• **What to do**:
Check these statements against the notebook on a deep convolutional network in TensorFlow: (a) the network is being converted from TensorFlow to Keras; (b) the batch size is set to 128; (c) the dropout for the dense layer is 0.25. For each one, write yes if it agrees with the notebook or no if it does not, and quote the words that decide it.

Deep Convolutional Neural Network in TensorFlow

In this notebook, we convert our LeNet-5-inspired, MNIST-classifying, deep convolutional network from Keras to TensorFlow (compare them side by side) following Aymeric Damien's style.

Load dependencies


In [1]:
import numpy as np
np.random.seed(42)
import tensorflow as tf
tf.set_random_seed(42)

Load data


In [2]:
from tensorflow.examples.tutorials.mnist import input_data
mnist = input_data.read_data_sets("MNIST_data/", one_hot=True)


Extracting MNIST_data/train-images-idx3-ubyte.gz
Extracting MNIST_data/train-labels-idx1-ubyte.gz
Extracting MNIST_data/t10k-images-idx3-ubyte.gz
Extracting MNIST_data/t10k-labels-idx1-ubyte.gz

Set neural network hyperparameters


In [3]:
epochs = 20
batch_size = 128
display_progress = 40 # after this many batches, output progress to screen
wt_init = tf.contrib.layers.xavier_initializer() # weight initializer

Set parameters for each layer


In [4]:
# input layer: 
n_input = 784

# first convolutional layer: 
n_conv_1 = 32
k_conv_1 = 3 # k_size

# second convolutional layer: 
n_conv_2 = 64
k_conv_2 = 3

# max pooling layer:
pool_size = 2
mp_layer_dropout = 0.25

# dense layer: 
n_dense = 128
dense_layer_dropout = 0.5

# output layer: 
n_classes = 10

Define placeholder Tensors for inputs and labels


In [5]:
x = tf.placeholder(tf.float32, [None, n_input])
y = tf.placeholder(tf.float32, [None, n_classes])

Define types of layers


In [6]:
# dense layer with ReLU activation:
def dense(x, W, b):
    z = tf.add(tf.matmul(x, W), b)
    a = tf.nn.relu(z)
    return a

# convolutional layer with ReLU activation:
def conv2d(x, W, b, stride_length=1):
    xW = tf.nn.conv2d(x, W, strides=[1, stride_length, stride_length, 1], padding='SAME')

• **Record excerpts**:
Q: What does PET-OMat-S+D3(BJ) (machine-learned potential) give for monoclinic HfSeS [No. 10]?
A: The excess enthalpy over a mechanical mixture of P-3m1 HfS2 and P-3m1 HfSe2 is 4.019 meV/atom.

DFT results

[PBEsol] Ga₂AlBAs₄ in P-42m: calculated bandgap = 0.52 eV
Computed values

crystal	space group	system	method	volume [Å³/atom]	measured
Ca2CoWO6	P21/c	no spin	r2SCAN	11	Ca2CoWO6 (P21/c): volume 11.67 Å³/atom (diffraction)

Calculated properties

With r²SCAN with semicore states, we obtain for a Zn atom (bonded to 4 O at 1.88 to 2.02 Å) in reduced-density amorphous InGaZnO4 (ρ = 5.24 g cm⁻³) (melt-quench model no. 1, without defects) (remark: such values missed their lab check; a learned potential made the glass) a ⁶⁷Zn NMR quadrupolar coupling parameter C_Q of -19.6 MHz.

Simulation summary

* tetragonal Cd$_{3}$F$_{2}$Br$_{4}$ (I4/mmm): HSE06@PBE calculated bandgap 3.0 eV
* MgCdHg3S5 (Imm2), (100) surface, 8.3 Å film: PBE0 calculated bandgap 2.7 eV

## clean Mo(110), surface Mo atom (bonded to 10 Mo, and to N and Sn of the adsorbate; 0.2 Å above the adsorbate-free surface's top heavy atom; one of 2 alike) beside intact adsorbed Sn(NMe2)4, coverage 0.89 per nm²
r2SCAN+rVV10 results
remark: at best metastable, as a reacted form is lower
shortest Mo–Mo bond length: 2.73 angstrom
longest Mo–Mo bond length: 3.31 angstrom
d(Mo–N_ads): 2.22 angstrom
d(Mo–Sn_ads): 2.91 angstrom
First-principles data

Formula  Space group  Case  Theory  Remark  Result
calcium zirconium trioxide(11-20)  R3c, No. 161  5.6 Å slab  MS1  -  E_vac − E_CBM 1.8 eV
F6PdSr(11-20)  R-3m, No. 166  10.9 Å slab  r2SCAN meta-GGA  -  VBM depth below vacuum 8.9 eV
TiTa4Mo5  P4/mmm  -  r2SCAN meta-GGA  -  cell parameter a 3.209 Å; lattice constant c 15.99 Å
O11SrTa4  P6_322, No. 182  Sc substitutional on Ta (Sc_Ta) (site 1 of 2), 1 in every 8 substituted  HSE06 hybrid DFT  doubtful: it includes the strain energy of another functional's geometry  substitution energy 5.5 eV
[r2SCAN] SnGe5 (space group Cm, No. 8) (remark: doubtful: the cell may not be fully relaxed): longest distance from Ge to its first shell of neighbours = 2.632 Å
[PET-OMAD-S (machine-learned potential)] MgTi2O4 (space group Fd-3m, No. 227), +2.4% strain applied along the [111] axis: energy relative to the unstrained cell = 2.316 meV/atom, uniaxial stress, positive in tension = 3.774 GPa
[r2SCAN] Rb3K2CuAsP (space group R-3m), R-3m order with 100% unlike pairs: energy of formation = -0.41 eV/atom
[r2SCAN] Nb2PtPd3 (space group Pmm2, No. 25): energy of formation = -0.54 eV/atom
[LDA] Au5Bi (space group P2/m, No. 10): density of states within about 0.2 eV of the Fermi level = 0.302 states/eV per atom
[PBEsol] Ba2SrAl2SnS9 (space group P-3m1, No. 164): energy of formation = -1.15 eV/atom
[PBEsol] corundum-type In2S3, -0.75% strain applied along the [0001] axis: mean electron mass = 0.07 m_e
[MACE-MPA-0 (machine-learned potential)] CuAgAs2O4 (space group P1, No. 1): energy of formation = -0.90 eV/atom
[rev-vdW-DF2] HfMoSnS6 (space group Cm, No. 8): energy of formation = -0.92 eV/atom
[PBEsol] LaY3Si4 (space group Amm2), Amm2 order with 50% unlike pairs: volume = 22.1 Å³/atom
[HSE06+BSE] Rb2SCl4Br2 (space group I4/mmm, No. 139): binding energy of the lowest direct exciton = 1.322 eV, energy of the lowest bright exciton = 2.152 eV
[r2SCAN] IrCo3Pt (space group R3m, No. 160): net moment = 1.33 μB/atom
[PBEsol] Sc3Ga2Al2N7 (space group R3m), +1.2% uniaxial strain along [11-20] (remark: doubtful: the result may have an error that comes from the set-up or the analysis): mean electron mass = 0.38 m_e
[SevenNet-0 (machine-learned potential)] Fe2Ni3Cu (space group P4/mmm), -0.75% biaxial strain in the (110) plane: energy relative to the unstrained cell = 0.486 meV/atom, mean in-plane stress, positive in tension = -0.891 GPa
[rVV10] C6H9N3S2 (space group P21, No. 4), -3% (001) biaxial strain (remark: doubtful): hole mass (harmonic mean over directions) = 4.154 m_e
[PBEsol] Rb2InBiBr6 (space group Fm-3m, No. 225) (remark: doubtful: the gap is so narrow that the bands may be inverted): mean electron mass = 0.06 m_e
With DFT-PBEsol, we obtain for Na<sub>2</sub>ZnGeTe<sub>4</sub> (I-4, no. 82) (remark: without LO-TO splitting) a highest-frequency Γ mode without LO–TO splitting of 226 cm⁻¹.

• **Written answer**:
(a) No: "from Keras to TensorFlow"
(b) Yes: "batch_size = 128"
(c) No: "dense_layer_dropout = 0.5"